Now lockdown has eased a little, and most of us are ready to start looking good again, and already planning on what to wear when we are allowed out to make the most of the Christmas break. But that has left many of us with another problem. Our finances have suffered, and if we do find a must have item or two, we may not feel that we have enough cash to buy them.
But the fact is, you don’t have to spend a million dollars to look it. There are several solutions to help you look good without melting down your credit card.
Many of us wear clothes once. It’s bad for the planet and for our bank balances, but it does mean that there is an endless supply of pre-owned bargains to tap into.
Charity shops, and vintage specialists, which tend to be a little more selective have now reopened. But you don’t need to spend hours trudging from shop to shop and working through the racks. Oxfam’s second hand site has everything from suits to accessories, with shoes, bridalwear and even designer wear, and all at refreshingly low prices.

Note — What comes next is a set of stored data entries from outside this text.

Calculated properties

amorphous-phase InGaZnO4, H atom (neighbours Zn at 1.65 Å (which has 3 O), Zn at 1.71 Å (3 O); nearest O at 2.92 and 3.00 Å) at an O vacancy holding one H (charge +1; as H on metal; the missing O was bonded to 1 Ga and 3 Zn; nearest metals Zn at 1.8 Å, Zn at 1.9 Å, Zn at 2.6 Å, Ga at 3.0 Å and In at 3.4 Å)
functional: HSE06 on r2SCAN geometries
remark: such values missed their lab check, which had only other elements; a learned potential made the glass; the sign means little, as η is near 1
electric quadrupole coupling constant C_Q of the ²H nucleus: 0.044 MHz
asymmetry parameter of the nuclear quadrupole interaction: 0.90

It’s not just the charity sector that has discovered the appeal of pre-owned clothes. As with new clothes, you can buy almost everything online.

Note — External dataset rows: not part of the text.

Computed values

According to EAM (force field), orthorhombic Ta4Pd in Fmmm, no. 69 (remark: doubtful: it relaxed to a cell whose proportions differ from the given one's by over 8%) has a Voigt–Reuss–Hill shear modulus of 55.37 GPa, an isotropic Young's modulus in the Voigt–Reuss–Hill (VRH) scheme of 150.6 GPa, a Poisson's ratio from the Hill-averaged bulk and shear moduli of 0.360, a longitudinal wave velocity of the polycrystalline aggregate of 4.031 km s⁻¹, an aggregate shear-wave velocity VS of 1.886 km s⁻¹ and a ΘD (elastic) of 242.5 K.
According to HSE06, orthorhombic RuCo2GeSi2 in Amm2, no. 38 (uniaxial [001] strain of -1%) has a magnetization M of 0.32 μB/atom.
At the LDA level, Mn3Fe2Pt in P3m1 (remark: not the ground state) shows a magnetization M of 2.39 μB/atom.
According to r²SCAN, Li2HgSnS2Te2 in P1 has a hole eff. mass (directional harmonic avg.) of 0.871 m0 and an energy relative to the Fmm2 ordering of 38.44 meV atom⁻¹.
According to TM, monoclinic KSbI4 in C2/m, no. 12 (+1.5% biaxial (100) strain at constant perpendicular cell length) has a theoretical band gap of 1.52 eV.
At the PBEsol level, orthorhombic Fe5PtPdNi in Amm2, no. 38 (biaxial ε∥ = -0.5%, (001) plane) shows a maximum distance from Pt to its first-shell neighbors of 2.610 Å and a perpendicular strain ε⊥ along the (001) normal of 0.684 %.
At the PBEsol level, rhombohedral AgTi4 in R-3m, no. 166 shows an elastic stiffness c33 of 214.1 GPa, an elastic stiffness c44 of 32.02 GPa, a Poisson's ratio from the Hill-averaged bulk and shear moduli of 0.380, a longitudinal wave velocity of the polycrystalline aggregate of 5.101 km s⁻¹, an aggregate shear-wave velocity VS of 2.244 km s⁻¹ and a ΘD (elastic) of 295.2 K.
At the r²SCAN level, tetragonal Ba2Al2O5 in P4/mmm, no. 123 (pressure: 10 GPa) (remark: doubtful) shows a hole eff. mass (directional harmonic avg.) of 1.006 m0.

Try eBay if you want the excitement of an online auction for the bargain you want and Facebook Marketplace is always worth a look. Not only can you find that must have item, you can go back there sell it on when you have finished with it, along with any other good quality outgrown or not-quite-right-for-you items. You should get back some of the money you spend – or even make a profit! Here’s an extra tip – search for job lots as well as individual items – you could find a whole bundle of bargains.
There was a time when many people made their own clothes. It was fun and thrifty, and social too. People would share skills and equipment. Now the fun of making clothes is being rediscovered as people with time on their hands are enjoying the lost arts of sewing, knitting, and pattern cutting. Tesco recently branched into the sewing industry with its very first own-brand sewing machine, at just £60 which soon sold out while knitting and dressmaking groups – with suitable social distancing - are a hit across the country.

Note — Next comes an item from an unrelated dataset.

Computed values

- Be3P2 in No. 198, temperature: 300, bands: hse06, carriers: electrons, doping: 19: AMSET without the carriers' screening of phonons (r²SCAN's bands fitted to HSE06's, with spin-orbit coupling) Seebeck coefficient with 10¹⁹ electrons per cm³ at 300 K by AMSET -466 μV/K, peak power factor with electrons at 300 K by AMSET 74.9 μW/(cm K²), peak power factor with electrons at 300 K by AMSET along the best axis 74.9 μW/(cm K²), ratio of the best axis's peak power factor with electrons at 300 K by AMSET to the worst axis's at that doping 1.0, peak figure of merit with electrons at 300 K for an assumed lattice 1.49
- MgHf3S6 in C2/m: r²SCAN+rVV10 density 6.15 g/cm³, energy above competing phases 27 meV/atom, cohesive energy 5.79 eV/atom, states at Fermi level 0.33 per eV per atom
- CrWO4 in No. 2: HSE06 energy of formation -2.15 eV per atom
- BaNb6S8 in No. 174: r2SCAN logarithmic mean energy of the phonons that couple in r2SCAN 16.9 meV, product of λ and the phonons' mean square energy in r2SCAN 106 meV²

But you might not need to buy in clothes at all. You may have everything you need already waiting in your wardrobe, but you just don’t recognise it yet.
You may not feel confident about making clothes from scratch, but that bag you have not got round to taking to the charity shop could provide the basis for clothes you actually want to wear.
There is a lot you can do to bring unworn clothes back into circulation again. Turning old jeans, tops and leggings into something fresh is fun and costs nothing – and if it does not work out, it simply goes back in the ragbag.
Look at sites like My Thrifty Life for ideas. Starting with some small easy changes could lead to creating a whole new wardrobe as you grow in confidence!